● **WHAT IS EXPECTED**
Using the article on the Blackhawks' loss to the Hurricanes, answer these short questions.
(a) What was the final score, and at which arena was the game played?
(b) By what margin did the Blackhawks outshoot the Hurricanes in the third period, and in what span of time did they score two goals?
(c) How many shots on goal did the Blackhawks register in the first period?

Four takeaways: Blackhawks make late push but fall to Hurricanes

Here are four takeaways from the Blackhawks' 3-2 loss to the Carolina Hurricanes at the United Center on Tuesday:

1. Winning streak comes to a halt

The Blackhawks had picked up at least a point in eight of their past nine games and had the second-most points out of any team in November going into Tuesday's matchup. But they laid an egg against the Hurricanes, at least for the first 40 minutes.

The Hurricanes dominated the Blackhawks in every offensive category through two periods, including shot attempts (48-33), shots on goal (27-12), even-strength scoring chances (24-13) and even-strength high-danger chances (9-3), according to Natural Stat Trick. They also scored the first three goals of the game.

The Blackhawks made a big push in the third period by outshooting the Hurricanes 20-6 and scoring two goals in a span of 1:10, but they couldn't get that third one.

"Two bad periods, one good one," Lehner said. "We've been playing pretty good. Just gotta go win the next one. Don't lose two in a row. We're fine. We're fine. Everyone's just got to be a little bit better. I let in a bad goal and bad timing on the second one. Got a little bit unlucky. We've just got to try to get that push and we had a push. Unfortunately we couldn't tie it up."

2. A slow start

After scoring the first two goals in five of the past six games, the Blackhawks got off to a slow start and dug themselves too big of a hole to overcome. They registered only four shots on goal in the first period and allowed the Hurricanes to score three straight to open the game, with the second goal coming 53 seconds into the middle frame.

The first goal of the game came on a 2-on-0 in which Lehner had no chance of stopping. It could've been a much more lopsided first period on the scoresheet, with the Hurricanes generating 13 scoring chances to the Blackhawks' three.

● **DATASET EXCERPTS**

Calculated properties

## cuprite (red copper oxide), (111) slab, 7.3 Å film
HSEsol results
calculated band gap: 1.99 eV
experiment: bulk Cu2O (cubic, Pn-3m): band gap 2.17 eV (298 K)

## (010) orthorhombic PtNiGeSi surface in Pmc21, No. 26, 12.0 Å film
revPBE results
calculated band gap: 0.00 eV

## Fe2SeTe in Pmmn, (100) surface, 3.9 Å film
DFT-LDA results
calculated band gap: 0.00 eV

## WMoSe4 in Pmma, sheet, 2 layers
PBE0@PBE results
calculated band gap: 2.33 eV
experiment: Mo0.5W0.5Se2 (monolayer, P63/mmc): optical gap 1.57 eV (monolayer, 300 K, photoluminescence)

## beta-tritin tetranitride in P63/m, No. 176
DFT (PBE) results
calculated band gap: 0.16 eV
experiment: Sn3N4 (γ, spinel, Fd-3m): band gap 1.6 eV (direct, approximate)

## monoclinic ordered Sc0.5Ga0.5N in C2/m, No. 12
RPBE results
calculated band gap: 1.29 eV

## rhombohedral Na2VBiO6 in R3, No. 146
mBJ results
calculated band gap: 2.02 eV

## monoclinic ordered Hf0.5Ti0.5O2 in P2/c, No. 13
GLLB-SC results
calculated band gap: 5.18 eV
experiment: Hf0.5Ti0.5O2 (orthorhombic, Pbcn): optical gap 3.42 eV (film, as deposited, indirect allowed transition, XPS Hf:Ti 0.48:0.52, optical absorption)

## MgScGaO4 in R3m, (11-20) surface, 6.6 Å film
HSE06 hybrid DFT results
calculated band gap: 4.74 eV

## defect chalcopyrite zinc indium telluride
PBEsol0 results
calculated band gap: 2.06 eV
experiment: band gap 1.4 eV (indirect, photoconductivity)

## (001) tetragonal ordered Hf0.2Zr0.8N surface in I4/m, No. 87, 6.8 Å film
DFT (PBEsol) results
calculated band gap: 0.00 eV

## LiGe in I41/a, (110) surface, 7.0 Å film
DFT (PBE) results
calculated band gap: 0.00 eV

## (10-10) trigonal In6AsP2Sb3 surface in P31m, No. 157, 6.7 Å film
WC results
calculated band gap: 0.76 eV

## orthorhombic BaSrZr2O6 in Cmmm, No. 65
HSE06@PBE results
calculated band gap: 5.00 eV

## rhombohedral GaInAsBi in R3m, No. 160
DFT (PBEsol) results
calculated band gap: 0.00 eV

## (11-20) rhombohedral Ga2NP surface in R3m, No. 160, 3.6 Å film
PBE+D3(BJ) results
calculated band gap: 2.28 eV

## (11-20) 2H-copper(I) gallium oxide surface in P63/mmc, No. 194, 4.5 Å film
HSEsol results
calculated band gap: 2.00 eV
experiment: bulk CuGaO2 (phase not stated): optical gap 3.6 eV (direct absorption edge, at F and L points)

## LuGaAl2O6 in R3
HSE06@PBE results
calculated band gap: 6.43 eV

## CoFe, slab cut parallel to the (010) plane, about 8 Å thick ({110} on the underlying cubic axes), with Mn for the outermost Fe
optB86b-vdW results
calculated band gap: 0.00 eV

## Ta in Im-3m, (001) surface, 8.2 Å film
r2SCAN meta-GGA results
calculated band gap: 0.00 eV
experiment: bulk Ta (Im-3m): band gap 0 eV (a metal, no gap)

## ordered Bi2Te0.5S2.5, 2D sheet
DFT-LDA results
calculated band gap: 0.92 eV

## LiCoPO4 in I-4, (100) surface, 11.9 Å film
WC results
remark: doubtful
calculated band gap: 0.35 eV
experiment: bulk LiCoPO4 (Pnma): optical gap 4.6 eV (powder, main absorption edge in diffuse reflectance)

## (010) orthorhombic ordered NiGe0.5Si0.5 surface in Pmc21, No. 26, 17.2 Å film
DFT (PBEsol) results
calculated band gap: 0.00 eV

## WCr2Si6 in C222, (001) surface, 6.4 Å film
DFT (PBEsol) results
remark: doubtful
calculated band gap: 0.00 eV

● **TASK SOLUTION**
(a) The Hurricanes won 3-2 at the United Center.
(b) They outshot the Hurricanes 20-6 and scored two goals in a span of 1:10.
(c) Four.